* [Directions for this task]: According to the text on HTTP below, why is the DELETE method idempotent? Explain in one or two sentences.

In context of HTTP is means, that sending a couple of identical requests does not change server state and the result compared to previous request is identical.
Examples
- GET - Idempotent method. Sending the same request multiple times does not change server state. It simply fetch the same data every time.
- POST - Not idempotent. It is mainly intended for operations, which can change server state every time they are performed. For example POST can create new record in database, so performing it multiple times can lead to create many copies of the same resource.
- PUT - Idempotent. Performing it multiple times with identical data will overwrite resource, but the final state of this resource will not change after repeated overwrite attempts.
- DELETE - Idempotent. First DELETE request will remove resource, and each next attempt will not change its state, because resource is already removed.
- HEAD - Idempotent. As you already know, it works similarly to GET but without response content. It simply fetch the same headers every time.
- PATCH - Partially idempotent. Idempotency depends on implementation. It can be idempotent, when you would like to update resource to one particular value each time. For example when always setting price to 100. But can be also non-idempotent, when it works as increase/decrease. For example when always increasing price by 10. Then response will be different each time.
Headers
Headers are key element of HTTP protocol, which enable to send many additional information between client and server. Headers contains request's or response's metadata such as information about data type, authentication, encoding, session duration, cache settings and much more. Each header consist of key-value pair and is sending before request or response content.
Header: value
Nowadays, in the newest versions of protocol there are over 80 headers available, but I would like to list you a couple of the most important ones. We can divide them into following categories.
General Headers
Can occur both in request and in response. They are referring to the general qualities of communication.
- Connection - Specifies whether connection will be closed or maintained after the requests completes. Example values are keep-alive or close.
- Cache-Control - Specifies policy for resource caching by browsers or proxy servers. Can contain values such as no-cache, no-store or max-age=3600.
- Date - Indicates date and time of request creation.
Request Headers
Used by client to deliver additional information about request and preferences.
- Host - Contains domain name and port of server, to which request is sending.
- User-Agent - Identify client, who sends request. If client is web browser, value usually will contain browser name, version and operating system.
- Accept - Inform server, which type of data client is able to accept. Value can be for example text/html or application/json.
- Authorization - Used to sending authentication data. Value can be for example Basic dXNlcjpwYXNzd29yZA==, where data is encoded with Base64 algorithm.
- Content-Type - Specifies type of content, which is sending in request. For example application/json.
Response Headers
Deliver information about server and response to the client.
- Content-Type - Specifies type of content, which is sending in response. For example text/html; charset=UTF-8.
- Content-Length - Informs about length of entire content of response in bytes. For example Content-Length: 348
- Server - Identify server's software and operating system. For example Apache/2.4.1 (Unix)
- Set-Cookie - Sends to the browser information about cookies, which should be saved. Example value can be sessionId=abc123, HttpOnly; Secure
Security Headers
Helps with application protection against typical hacker's attacks like XSS or CSRF.

* [Source material]:
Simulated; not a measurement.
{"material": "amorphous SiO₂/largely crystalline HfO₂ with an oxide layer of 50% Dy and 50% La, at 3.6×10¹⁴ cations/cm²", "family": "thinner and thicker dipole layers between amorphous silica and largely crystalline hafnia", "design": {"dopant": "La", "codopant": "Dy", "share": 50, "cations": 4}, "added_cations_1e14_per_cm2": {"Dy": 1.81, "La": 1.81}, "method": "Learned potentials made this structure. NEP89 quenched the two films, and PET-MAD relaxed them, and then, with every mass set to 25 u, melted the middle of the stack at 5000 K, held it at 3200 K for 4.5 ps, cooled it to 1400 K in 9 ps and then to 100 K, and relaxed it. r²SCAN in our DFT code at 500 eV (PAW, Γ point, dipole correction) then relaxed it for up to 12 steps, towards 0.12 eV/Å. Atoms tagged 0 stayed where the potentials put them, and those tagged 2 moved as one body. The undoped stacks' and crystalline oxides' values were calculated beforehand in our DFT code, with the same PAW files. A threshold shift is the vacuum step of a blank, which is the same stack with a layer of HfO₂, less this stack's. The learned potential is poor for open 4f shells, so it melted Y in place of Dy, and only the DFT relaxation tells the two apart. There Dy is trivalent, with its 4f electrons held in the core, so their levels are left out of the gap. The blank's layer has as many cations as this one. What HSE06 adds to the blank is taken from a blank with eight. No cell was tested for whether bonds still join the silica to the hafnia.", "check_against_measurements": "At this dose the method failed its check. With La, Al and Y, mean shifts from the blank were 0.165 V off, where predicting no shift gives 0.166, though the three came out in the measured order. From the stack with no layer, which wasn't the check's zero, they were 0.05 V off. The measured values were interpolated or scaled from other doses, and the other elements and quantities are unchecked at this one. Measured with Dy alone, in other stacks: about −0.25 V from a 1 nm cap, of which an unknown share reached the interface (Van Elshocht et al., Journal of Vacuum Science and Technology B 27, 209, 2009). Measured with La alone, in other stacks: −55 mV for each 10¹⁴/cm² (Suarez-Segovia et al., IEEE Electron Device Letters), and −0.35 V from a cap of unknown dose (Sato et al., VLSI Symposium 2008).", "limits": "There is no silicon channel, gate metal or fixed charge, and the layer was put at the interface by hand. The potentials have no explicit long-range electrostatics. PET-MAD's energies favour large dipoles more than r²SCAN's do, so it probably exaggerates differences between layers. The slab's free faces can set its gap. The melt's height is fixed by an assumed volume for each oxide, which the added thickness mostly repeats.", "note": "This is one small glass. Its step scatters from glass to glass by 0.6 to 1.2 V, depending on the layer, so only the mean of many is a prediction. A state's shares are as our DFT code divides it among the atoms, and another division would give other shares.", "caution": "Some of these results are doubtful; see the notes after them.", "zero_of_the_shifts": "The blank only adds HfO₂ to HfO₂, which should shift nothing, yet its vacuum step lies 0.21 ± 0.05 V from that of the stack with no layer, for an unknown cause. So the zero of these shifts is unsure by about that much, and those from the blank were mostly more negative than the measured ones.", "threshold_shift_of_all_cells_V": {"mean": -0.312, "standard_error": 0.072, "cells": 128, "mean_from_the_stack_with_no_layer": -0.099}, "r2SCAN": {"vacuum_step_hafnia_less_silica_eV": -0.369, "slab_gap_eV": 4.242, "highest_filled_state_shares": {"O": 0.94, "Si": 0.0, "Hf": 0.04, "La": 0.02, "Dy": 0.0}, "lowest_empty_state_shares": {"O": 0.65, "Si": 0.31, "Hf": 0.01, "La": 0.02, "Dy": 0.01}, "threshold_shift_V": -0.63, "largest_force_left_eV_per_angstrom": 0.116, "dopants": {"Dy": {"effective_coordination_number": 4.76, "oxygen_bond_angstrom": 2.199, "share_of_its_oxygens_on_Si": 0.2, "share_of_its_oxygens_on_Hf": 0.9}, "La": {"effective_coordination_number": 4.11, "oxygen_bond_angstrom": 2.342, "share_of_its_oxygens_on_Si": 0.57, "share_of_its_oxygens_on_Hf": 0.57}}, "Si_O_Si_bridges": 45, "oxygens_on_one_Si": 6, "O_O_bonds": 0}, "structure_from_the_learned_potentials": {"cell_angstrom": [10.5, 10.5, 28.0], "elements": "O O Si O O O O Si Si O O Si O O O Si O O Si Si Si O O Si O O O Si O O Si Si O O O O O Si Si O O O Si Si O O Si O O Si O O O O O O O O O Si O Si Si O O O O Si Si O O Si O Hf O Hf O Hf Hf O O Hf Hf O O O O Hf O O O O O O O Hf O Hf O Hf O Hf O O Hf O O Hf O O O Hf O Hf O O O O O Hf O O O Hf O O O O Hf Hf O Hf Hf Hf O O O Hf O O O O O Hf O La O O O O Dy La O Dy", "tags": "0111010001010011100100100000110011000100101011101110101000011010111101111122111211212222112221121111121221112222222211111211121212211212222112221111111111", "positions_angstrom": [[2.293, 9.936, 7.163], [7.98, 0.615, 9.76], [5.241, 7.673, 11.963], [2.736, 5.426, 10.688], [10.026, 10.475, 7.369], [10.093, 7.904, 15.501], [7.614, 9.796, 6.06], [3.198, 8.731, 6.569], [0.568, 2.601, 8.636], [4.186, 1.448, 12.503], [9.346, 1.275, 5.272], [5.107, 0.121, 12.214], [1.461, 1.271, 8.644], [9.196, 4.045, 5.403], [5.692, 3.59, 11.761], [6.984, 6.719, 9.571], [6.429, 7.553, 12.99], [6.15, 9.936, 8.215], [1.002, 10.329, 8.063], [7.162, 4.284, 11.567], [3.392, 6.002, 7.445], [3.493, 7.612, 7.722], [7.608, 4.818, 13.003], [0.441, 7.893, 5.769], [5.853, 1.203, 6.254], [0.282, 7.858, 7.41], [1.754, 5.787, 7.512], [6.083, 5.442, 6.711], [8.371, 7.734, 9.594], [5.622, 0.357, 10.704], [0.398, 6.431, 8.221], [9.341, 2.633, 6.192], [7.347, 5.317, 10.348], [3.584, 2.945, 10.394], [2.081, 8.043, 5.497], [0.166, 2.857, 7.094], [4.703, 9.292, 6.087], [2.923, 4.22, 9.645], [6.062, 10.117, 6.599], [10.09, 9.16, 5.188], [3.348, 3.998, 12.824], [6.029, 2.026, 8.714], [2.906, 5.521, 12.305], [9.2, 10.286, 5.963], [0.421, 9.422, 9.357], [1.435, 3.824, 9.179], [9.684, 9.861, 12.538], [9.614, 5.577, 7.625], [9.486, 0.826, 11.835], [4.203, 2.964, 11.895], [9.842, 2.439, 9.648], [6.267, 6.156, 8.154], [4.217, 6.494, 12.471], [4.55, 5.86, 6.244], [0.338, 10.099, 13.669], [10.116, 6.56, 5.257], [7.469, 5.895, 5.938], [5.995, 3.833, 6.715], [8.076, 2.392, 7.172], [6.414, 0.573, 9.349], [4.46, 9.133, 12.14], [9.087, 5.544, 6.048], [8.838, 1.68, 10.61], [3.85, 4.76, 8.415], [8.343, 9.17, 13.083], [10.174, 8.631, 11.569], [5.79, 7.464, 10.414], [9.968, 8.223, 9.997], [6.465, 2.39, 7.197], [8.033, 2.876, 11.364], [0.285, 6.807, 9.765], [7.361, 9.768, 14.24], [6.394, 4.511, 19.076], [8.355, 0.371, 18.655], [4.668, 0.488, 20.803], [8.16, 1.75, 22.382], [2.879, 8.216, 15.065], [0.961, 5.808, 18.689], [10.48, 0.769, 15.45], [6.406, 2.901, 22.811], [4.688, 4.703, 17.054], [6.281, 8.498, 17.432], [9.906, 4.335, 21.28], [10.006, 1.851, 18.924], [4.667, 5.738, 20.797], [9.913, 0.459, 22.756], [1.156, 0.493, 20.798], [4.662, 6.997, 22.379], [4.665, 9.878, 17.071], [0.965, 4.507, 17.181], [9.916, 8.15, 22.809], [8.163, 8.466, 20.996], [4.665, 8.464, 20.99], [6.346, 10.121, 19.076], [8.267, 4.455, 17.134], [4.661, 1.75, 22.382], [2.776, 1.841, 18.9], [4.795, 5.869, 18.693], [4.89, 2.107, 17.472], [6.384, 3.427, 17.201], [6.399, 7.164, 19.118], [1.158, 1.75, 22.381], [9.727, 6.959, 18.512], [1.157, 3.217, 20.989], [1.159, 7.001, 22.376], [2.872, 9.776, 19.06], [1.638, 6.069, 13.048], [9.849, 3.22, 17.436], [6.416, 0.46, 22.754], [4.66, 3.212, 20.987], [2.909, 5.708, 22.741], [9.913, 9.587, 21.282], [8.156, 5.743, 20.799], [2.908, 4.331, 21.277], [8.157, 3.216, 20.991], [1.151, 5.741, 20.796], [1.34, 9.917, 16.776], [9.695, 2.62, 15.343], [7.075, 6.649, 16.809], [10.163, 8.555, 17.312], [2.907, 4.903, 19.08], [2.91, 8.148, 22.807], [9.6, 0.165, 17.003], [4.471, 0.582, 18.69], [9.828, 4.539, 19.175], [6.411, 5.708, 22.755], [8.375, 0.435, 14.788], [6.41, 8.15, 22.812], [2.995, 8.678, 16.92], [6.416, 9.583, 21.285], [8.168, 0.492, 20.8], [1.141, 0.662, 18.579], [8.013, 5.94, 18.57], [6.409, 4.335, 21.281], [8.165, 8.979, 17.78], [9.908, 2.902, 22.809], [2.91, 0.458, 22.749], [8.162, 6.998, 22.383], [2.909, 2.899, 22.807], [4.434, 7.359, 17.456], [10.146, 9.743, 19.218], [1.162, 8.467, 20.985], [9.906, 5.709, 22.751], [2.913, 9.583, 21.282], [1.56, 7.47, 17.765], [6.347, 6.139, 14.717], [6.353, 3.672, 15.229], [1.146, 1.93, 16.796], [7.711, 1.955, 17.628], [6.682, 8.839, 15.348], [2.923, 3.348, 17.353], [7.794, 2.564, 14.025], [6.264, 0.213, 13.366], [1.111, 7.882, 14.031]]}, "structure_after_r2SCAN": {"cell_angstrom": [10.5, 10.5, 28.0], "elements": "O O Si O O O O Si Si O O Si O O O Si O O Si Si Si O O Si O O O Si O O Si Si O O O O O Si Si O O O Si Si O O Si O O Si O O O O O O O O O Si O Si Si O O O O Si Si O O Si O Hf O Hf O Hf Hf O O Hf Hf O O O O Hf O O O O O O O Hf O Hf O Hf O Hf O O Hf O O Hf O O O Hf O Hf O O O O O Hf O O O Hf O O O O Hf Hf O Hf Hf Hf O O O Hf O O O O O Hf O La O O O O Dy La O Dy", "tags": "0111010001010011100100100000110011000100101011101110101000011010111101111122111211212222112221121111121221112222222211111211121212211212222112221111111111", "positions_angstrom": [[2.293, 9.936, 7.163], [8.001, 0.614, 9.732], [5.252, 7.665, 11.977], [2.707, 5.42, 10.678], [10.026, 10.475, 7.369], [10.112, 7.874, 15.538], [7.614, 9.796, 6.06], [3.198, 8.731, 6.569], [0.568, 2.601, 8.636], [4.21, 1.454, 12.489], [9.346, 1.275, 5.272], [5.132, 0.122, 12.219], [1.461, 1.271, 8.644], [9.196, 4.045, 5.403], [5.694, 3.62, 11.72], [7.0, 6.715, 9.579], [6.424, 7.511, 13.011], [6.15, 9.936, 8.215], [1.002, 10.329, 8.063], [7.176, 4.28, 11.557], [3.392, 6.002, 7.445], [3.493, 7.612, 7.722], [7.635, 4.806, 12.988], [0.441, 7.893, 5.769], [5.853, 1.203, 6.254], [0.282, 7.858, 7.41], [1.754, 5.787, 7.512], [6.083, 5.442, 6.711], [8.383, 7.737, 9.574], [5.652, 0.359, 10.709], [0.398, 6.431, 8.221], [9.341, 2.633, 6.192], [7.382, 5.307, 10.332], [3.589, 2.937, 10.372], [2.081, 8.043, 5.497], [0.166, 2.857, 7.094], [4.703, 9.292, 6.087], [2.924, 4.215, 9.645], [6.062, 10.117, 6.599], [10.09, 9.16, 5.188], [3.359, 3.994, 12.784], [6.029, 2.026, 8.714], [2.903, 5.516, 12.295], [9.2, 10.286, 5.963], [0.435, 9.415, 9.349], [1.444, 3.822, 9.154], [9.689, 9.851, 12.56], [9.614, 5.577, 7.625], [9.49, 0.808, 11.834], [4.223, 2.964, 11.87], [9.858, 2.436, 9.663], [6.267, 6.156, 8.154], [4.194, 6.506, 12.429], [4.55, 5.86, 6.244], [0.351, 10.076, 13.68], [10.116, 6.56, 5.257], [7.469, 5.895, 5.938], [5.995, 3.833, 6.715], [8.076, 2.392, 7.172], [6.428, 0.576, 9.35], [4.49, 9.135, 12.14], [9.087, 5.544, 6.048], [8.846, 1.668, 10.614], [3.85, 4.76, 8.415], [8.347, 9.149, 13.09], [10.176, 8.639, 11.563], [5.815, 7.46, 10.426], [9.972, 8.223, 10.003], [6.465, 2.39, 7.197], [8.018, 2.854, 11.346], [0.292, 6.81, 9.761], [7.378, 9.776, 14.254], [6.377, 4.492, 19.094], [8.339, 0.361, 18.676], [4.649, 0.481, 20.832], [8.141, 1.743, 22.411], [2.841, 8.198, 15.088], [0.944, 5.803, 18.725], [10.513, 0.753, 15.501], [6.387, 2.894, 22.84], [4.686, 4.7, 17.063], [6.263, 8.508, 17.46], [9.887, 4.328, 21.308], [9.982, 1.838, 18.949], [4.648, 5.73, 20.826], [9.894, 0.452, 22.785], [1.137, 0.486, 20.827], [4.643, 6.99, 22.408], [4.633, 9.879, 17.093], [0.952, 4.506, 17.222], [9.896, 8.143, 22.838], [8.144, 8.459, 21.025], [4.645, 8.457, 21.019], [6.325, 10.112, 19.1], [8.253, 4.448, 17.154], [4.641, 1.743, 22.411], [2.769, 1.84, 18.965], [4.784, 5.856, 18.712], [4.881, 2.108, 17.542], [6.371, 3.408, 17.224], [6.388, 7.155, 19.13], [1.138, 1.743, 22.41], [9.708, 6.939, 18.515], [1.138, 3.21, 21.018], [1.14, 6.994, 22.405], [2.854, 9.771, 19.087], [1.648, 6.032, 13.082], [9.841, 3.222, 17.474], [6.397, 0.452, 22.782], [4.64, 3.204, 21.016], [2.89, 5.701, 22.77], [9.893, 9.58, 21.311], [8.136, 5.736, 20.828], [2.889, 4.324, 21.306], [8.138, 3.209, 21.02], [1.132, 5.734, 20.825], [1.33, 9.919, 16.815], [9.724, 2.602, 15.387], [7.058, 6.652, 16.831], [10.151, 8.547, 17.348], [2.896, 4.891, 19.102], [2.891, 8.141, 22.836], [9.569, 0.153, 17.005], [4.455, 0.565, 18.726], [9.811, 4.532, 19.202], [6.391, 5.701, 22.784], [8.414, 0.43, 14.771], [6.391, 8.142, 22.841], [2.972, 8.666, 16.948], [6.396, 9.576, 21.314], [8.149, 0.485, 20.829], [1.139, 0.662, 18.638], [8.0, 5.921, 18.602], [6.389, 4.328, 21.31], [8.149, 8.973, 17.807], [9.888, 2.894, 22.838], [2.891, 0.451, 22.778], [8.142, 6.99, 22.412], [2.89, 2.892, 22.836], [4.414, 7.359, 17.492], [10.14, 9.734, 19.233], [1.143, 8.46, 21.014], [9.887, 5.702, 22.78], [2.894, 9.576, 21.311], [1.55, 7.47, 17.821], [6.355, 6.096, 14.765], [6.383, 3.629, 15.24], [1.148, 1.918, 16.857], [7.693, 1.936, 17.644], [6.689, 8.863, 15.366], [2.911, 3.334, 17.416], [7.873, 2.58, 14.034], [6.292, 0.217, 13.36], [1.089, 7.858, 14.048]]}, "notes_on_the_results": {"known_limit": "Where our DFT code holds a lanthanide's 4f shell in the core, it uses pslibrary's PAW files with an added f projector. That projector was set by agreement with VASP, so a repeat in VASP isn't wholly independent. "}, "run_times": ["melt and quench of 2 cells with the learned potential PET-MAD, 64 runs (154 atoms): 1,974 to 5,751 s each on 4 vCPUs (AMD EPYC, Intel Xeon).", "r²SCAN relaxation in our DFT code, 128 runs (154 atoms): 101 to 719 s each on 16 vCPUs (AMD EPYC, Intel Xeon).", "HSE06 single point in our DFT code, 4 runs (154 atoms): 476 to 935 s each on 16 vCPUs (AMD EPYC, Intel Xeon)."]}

* [Problem solution]: The first DELETE request removes the resource, and each later attempt does not change its state because the resource has already been removed.